Early on Tuesday 26th March 2024 the 9,662 TEU container ship “Dali” leased by Maersk collided with the Francis Scott Key Bridge in Baltimore, demolishing supports and collapsing a significant section of the bridge into the Patapsco River, effectively sealing off Baltimore’s container terminals.

It is already established that the vessel, which had two pilots aboard, experienced a catastrophic loss of power which despite the frantic efforts of crew and pilots resulted in collision with the Francis Scott Key Bridge.

President Biden told reporters that the US government would “move heaven and earth to reopen the port and rebuild the bridge as soon as humanly possible”, but added that the process was going to “take some time.”

Officials have said that maritime traffic through the port will be suspended until further notice, which means that inbound vessels will need to re-route, with East Coast ports including in New York, New Jersey and Virginia positioned to handle additional ships, which will potentially ease impact on trade flows.

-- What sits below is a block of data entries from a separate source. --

Computed values

a (100)-oriented CuPt4Sn surface [C2/m, monoclinic] (film thickness 8.8 Å) was studied in HSE03+SOC, where its workfunction equals 5.1 eV.

Within DFT-r2SCAN, a (100)-oriented Ga2IrRuSr surface [I-4m2, tetragonal] (film thickness 12.7 Å) is found to have a workfunction of 4.0 eV.

Within BEEF-vdW, a (110)-oriented Ca2O6RhRu surface [C2/m, monoclinic] (film thickness 11.9 Å) (remark: doubtful) is found to have a workfunction of 5.0 eV.

a (100)-oriented Ga2HfY2 surface [P4/mbm, tetragonal] (film thickness 14.5 Å) was studied in HSE12s, where its workfunction equals 3.3 eV.

A two-dimensional crystal of HfSe2Te2Ti [Cm, monoclinic] (2L) was studied in DFT (LDA), where its workfunction equals 5.3 eV.

A (11-20) film of CaCu2Al (about 10 Å thick, with Sn for the outermost Al) was studied in HSEsol, where its workfunction equals 4.0 eV.

A sheet of IrSnSe4 [C2/m] (4 layers) was studied in r²SCAN+D3(BJ)-ATM, where its workfunction equals 5.9 eV.

a (001)-oriented Al2Au6Cu surface [Fmmm, orthorhombic] (film thickness 6.2 Å) was studied in DFT-PBEsol, where its workfunction equals 4.8 eV.

Within HSE12s, the (11-20) surface of Hf4C2AsTe [P-6m2] (3.4 Å film) is found to have a workfunction of 4.2 eV.

Within DFT-PBEsol, a (100)-oriented Ca2Pd2Sr surface [P4/mbm, tetragonal] (film thickness 15.8 Å) is found to have a workfunction of 2.9 eV.

a (100)-oriented CeOs2Si2 surface [I4/mmm, tetragonal] (film thickness 4.2 Å) was studied in DFT (LDA), where its workfunction equals 4.5 eV.

a (001)-oriented HfNi4P2 surface [P42/mnm, tetragonal] (film thickness 3.5 Å) was studied in DFT-PBEsol, where its workfunction equals 4.7 eV.

A two-dimensional crystal of PtSe3TeV [Pm, monoclinic] (2L) was studied in rVV10 (remark: doubtful), where its workfunction equals 5.2 eV.

a (100)-oriented Al2PdPt8 surface [C2/m, monoclinic] (film thickness 13.3 Å) was studied in optB88-vdW, where its workfunction equals 5.0 eV.

Within DFT-r2SCAN, the (10-10) surface of Ca2RhZn3 [P63/mmc] (13.8 Å film) is found to have a workfunction of 2.6 eV.

Within DFT-HSE06, a (110)-oriented YZn2Zr surface [P4/mmm, tetragonal] (film thickness 4.8 Å) is found to have a workfunction of 3.8 eV.

a (100)-oriented Pt2Si2Zr surface [P4/nmm, tetragonal] (film thickness 5.8 Å) was studied in DFT-HSE06, where its workfunction equals 4.8 eV.

Within vdW-DF-cx, a (100)-oriented LaMgRhSi2 surface [I-4m2, tetragonal] (film thickness 8.2 Å) is found to have a workfunction of 3.1 eV.

a (100)-oriented MgPd4Pt surface [Cmmm, orthorhombic] (film thickness 5.9 Å) was studied in HISS, where its workfunction equals 4.9 eV.

a (110)-oriented ordered NbW0.8Mo0.2 surface [P4/mmm, tetragonal] (film thickness 6.8 Å) was studied in DFT-r2SCAN, where its workfunction equals 4.7 eV.

Within BEEF-vdW, a (11-20)-oriented CuNbSe2 surface [P63mc, hexagonal] (film thickness 7.0 Å) is found to have a workfunction of 4.8 eV.

a (110)-oriented SbTh surface [Pm-3m, cubic] (film thickness 16.2 Å) was studied in r²SCAN+SOC, where its workfunction equals 3.5 eV.

Within DFT-HSE06, a (001)-oriented CoPTi surface [Pnma, orthorhombic] (film thickness 13.5 Å) is found to have a workfunction of 3.5 eV.

Within PBEsol+SOC, a (100)-oriented InNi2U2 surface [P4/mbm, tetragonal] (film thickness 11.2 Å) (remark: doubtful) is found to have a workfunction of 3.4 eV.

| Compound | Symmetry | Theory | Result |
|---|---|---|---|
| SrTi2O5 | C2 | r2SCAN meta-GGA | elastic modulus c46 -13.8 GPa |
| orthorhombic ScAsS3 | Pnma, no. 62 | r2SCAN+rVV10 and r2SCAN | electron polaron coupling constant α 1.59; Eb (electron polaron) 48 meV; polaron mass for electrons 0.90 m₀; hole–LO-phonon Fröhlich coupling αh 1.59; hole polaron binding energy 50 meV; polaron-renormalized hole effective mass 1.4 m₀ |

Calculated properties

Task: estimate the r²SCAN result for barium metatantalate [P-31m].
Answer: density 7.02 g/cm³, energy above competing phases 17 meV/atom and cohesive energy 7.15 eV/atom
Measurements on BaTa2O6 (hexagonal, P6/mmm) find a density of 7.65 g/cm³ (experimental density).

Q: What does r²SCAN give for Ca1 Ir1 Li1 [F-43m]?
A: The density is 6.13 g/cm³, the energy above competing phases is 453 meV/atom and the cohesive energy is 3.49 eV/atom.

Task: estimate the GGA-PBE result for Tl3VS4 [I-43m].
Answer: volume 28.3 Å³/atom
As measured, it has a volume of 26.41 Å³/atom (diffraction).

Task: estimate the r²SCAN+U result for Cr3 F12 K4 [P4/mmm].
Answer: density 3.30 g/cm³

Q: What does r²SCAN give for Ba2ScIrO6 [Fm-3m]?
A: The density is 7.47 g/cm³, the energy above competing phases is -76 meV/atom, the cohesive energy is 5.87 eV/atom and the states at Fermi level is 0.28 per eV per atom.

Q: What does GGA-PBE give for Au3 I7 Rb4 [C2/m]?
A: The theoretical least direct gap is 3.09 eV.

Q: What does r²SCAN give for Ag2 Cu1 F6 Na1 [Fm-3m]?
A: The volume is 12.8 Å³/atom.

Task: estimate the r²SCAN+rVV10 result for RbTaSe3 [Cm] (no spin).
Answer: energy of formation -1.08 eV/atom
Compound & Symmetry & Theory & Result \\
\hline
Ga2BaGeO6 & C2/c & r²SCAN & electron band mass 0.39 m_e \\
Sc2HfTaC4 & P2/m & r²SCAN & interband contribution to ε_2 at 0.5 eV 38; interband contribution to ε_2 at 0.75 eV 38; interband contribution to ε_2 at 1 eV 25; interband contribution to ε_2 at 1.25 eV 17; interband contribution to ε_2 at 1.5 eV 14; interband contribution to ε_2 at 2 eV 11 \\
Crystal & Symmetry & System & Method & Remark & Surface energy [J/m2] \\
\hline
Li1 Nb1 O6 Te1 & #146 & (10-11) surface plane & r2SCAN & may be polar & 1.44 \\
Sn2Te5 & C2/m & (001) surface & r2SCAN & - & 0.14 \\
Cr3 Fe1 O8 Zn2 & #166 & (01-12) surface plane & r2SCAN & may be polar & 1.73 \\
ordered Hf1.5Ti0.5N & #12 & (101) surface plane & r2SCAN & - & 2.00 \\
Ge1 Li2 O4 Pb1 & #121 & (001) surface plane & r²SCAN+rVV10 & - & 0.91 \\
Ge1 Ru1 Ti1 & #46 & (211) surface plane & r2SCAN & - & 2.12 \\
rubidium molybdate (Rb2MoO4) & #12 & (201) surface plane & r²SCAN+rVV10 & - & 0.38 \\
Cu1 O8 Tb1 W2 & #2 & (100) surface plane & r2SCAN & - & 0.53 \\
B1 Rh3 Sn1 & #140 & (100) surface plane & r2SCAN & - & 1.68 \\
MgCdGe2As4 & I-4 & (100) surface & r²SCAN+rVV10 & - & 0.86 \\
Be1 Ta1 & #63 & (100) surface plane & r2SCAN & - & 2.96 \\
Na2 O7 Se2 & #2 & (001) surface plane & r2SCAN & - & 0.23 \\
Ag6 Pd7 & #166 & (01-12) surface plane & r2SCAN & - & 1.20 \\
Co2TiSn & P4/mmm & (001) surface & r2SCAN & - & 1.47 \\
L12 Pd3Sn & #221 & (221) surface plane & LDA & - & 1.75 \\
ordered inverse spinel zinc orthotitanate & - & (110) surface plane & r2SCAN & - & 1.07 \\
Ba3ZrRu2O9 & P63/mmc & (11-20) surface & r2SCAN & - & 1.35 \\
PdInSb & F-43m & (331) surface & r2SCAN & - & 0.66 \\
CaAl2Si2-type BaCd2As2 & #164 & (20-21) surface plane & r²SCAN+rVV10 & - & 0.67 \\
Pt3Be2 & P-3m1 & (20-21) surface & r2SCAN & - & 2.30 \\
Bi4 Pb1 Te7 & #164 & (10-14) surface plane & r²SCAN+rVV10 & - & 0.42 \\
La3 N1 S3 & #62 & (102) surface plane & r²SCAN+D4 & - & 0.73 \\
PdGa3(NO2)4(NO3)16 & C2 & (20-1) surface & r²SCAN+rVV10 & perhaps lowered by a distortion & 0.27 \\
skutterudite Sn3Ir2Te3 & R-3 & (0001) surface & r²SCAN+rVV10 & - & 1.16 \\
lutetium dodecaboride (LuB12) & #225 & (110) surface plane & r²SCAN+rVV10 & - & 2.93 \\
Li2 O2 Pd1 & #71 & (010) surface plane & r2SCAN & - & 0.74 \\
B8 Nb1 P8 Si15 & #5 & (011) surface plane & r2SCAN & may be polar & 1.67 \\
Ni4B3 & C2/c & (11-1) surface, no spin & RPBE & - & 1.69 \\
Ag1 Cu2 Sb1 Te4 & #121 & (114) surface plane & r²SCAN+rVV10 & - & 0.42 \\
As1 C7 Si4 V20 & #35 & (101) surface plane & r2SCAN & - & 2.66 \\
Zn2TeS & Cm & (010) surface & r2SCAN & - & 0.33 \\
Sc2CoAgSn2 & Pmc21 & (011) surface & r²SCAN+rVV10 & - & 1.25 \\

Approximately 45 ships were inside the port as of Tuesday morning and the bridge collapse will mean that for the time being it will not be possible for them to depart and cargo already gated into Baltimore terminals will have to either wait an unknown period for the waterway to reopen, or be gated back out and shifted to a different port for export.

In 2023 Baltimore terminals handled 1.1 million TEU, which now has to be routed through other ports in the region.

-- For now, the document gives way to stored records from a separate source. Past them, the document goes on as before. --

Sn₃Cd₃Se₂Te₄ [C2/m] / PET-MAD-S 1.6 (machine-learned potential) (remark: without LO-TO splitting) / top zone-centre optical mode: 134 cm-1
ZnMg₃O₄ [C2/m], (100) plane strained biaxially by -0.75% / DFT-HSE06 / calculated band gap: 5.2 eV
NiCoZr₂ [P2₁/m], (001) plane strained biaxially by +1% / EAM (force field) (remark: doubtful: it relaxed to a cell whose proportions differ from the given one's by over 8%) / lowest zone-centre optic mode frequency (negative when imaginary): 34.63 cm-1
Ga2AlNP2 [Imm2] / revPBE0 / calculated band gap: 1.9 eV
InLuKCsCl₆ [R3], lattice parameters set to CsKScInCl₆ values / DFT-r2SCAN / lowest zone-centre optic mode frequency (negative when imaginary): 40.03 cm-1 / average ε_∞: 3.016 / polarization-averaged long-wavelength refractive index: 1.737 / double refraction (n_e − n_o): -0.028
wurtzite MgO [P6₃mc] / mBJ / calculated band gap: 5.8 eV; vs experiment: MgO (Fm-3m): band gap 7.7 eV (direct, optical)
TiMn2S6 [P-3m1] / rVV10 (remark: without LO-TO splitting) / top zone-centre optical mode: 375 cm-1
Cs2AgTlCl5F [I4mm] / DFT-PBEsol / maximum zone-centre phonon frequency ω_max of the modelled cell: 313.5 cm-1
α-As₂Se₃, (010) plane strained biaxially by +1.5% / HSE06+D3(BJ) / calculated E_g (direct): 2.297 eV; vs experiment: unstrained As2Se3 (phase not stated): smallest direct gap 2.0 eV (single crystal, 300 K, optical absorption)
zinc-blende SnGe / DFT-HSE06 / atomic volume: 29 A^3/atom
B₄N₃P [Pm] / DFT-HSE06 / calculated E_g (direct): 2.509 eV / hole eff. mass (directional harmonic avg.): 0.302 m₀
Ag₅NaPo₂F₂ [I4/mmm] / HLE17 / DOS within ~0.4 eV of E_F: 0.086 states/eV per atom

Diverting to the two nearest major container ports, NY/NJ and Norfolk, would result in a throughput increase of around 10%, however, both ports saw a drop in volumes in 2023, which could mean they have sufficient capacity to take the spill-over.

The perhaps more critical question is to which degree truck and rail infrastructure can rapidly absorb such a 10% increase.

Savannah (1.3 Million TEU), Charleston (650,000 TEU) and Jacksonville (330,000 TEU) also manage significant volumes and will have capacity to support diversions, if required.

Of course this does not mean there will not be some disruptive effects, as none of this is pre-planned and some bottlenecks and delays should be anticipated in the short term.

The question is how quickly the container shipping lines can put diversions in place, particularly for vessels already en-route to Baltimore, or containers at the port waiting to be exported.

This is a major disaster and will create significant problems on the US East Coast for US importers and exporters and we will be speaking to customers directly affected, to put contingency planning into effect.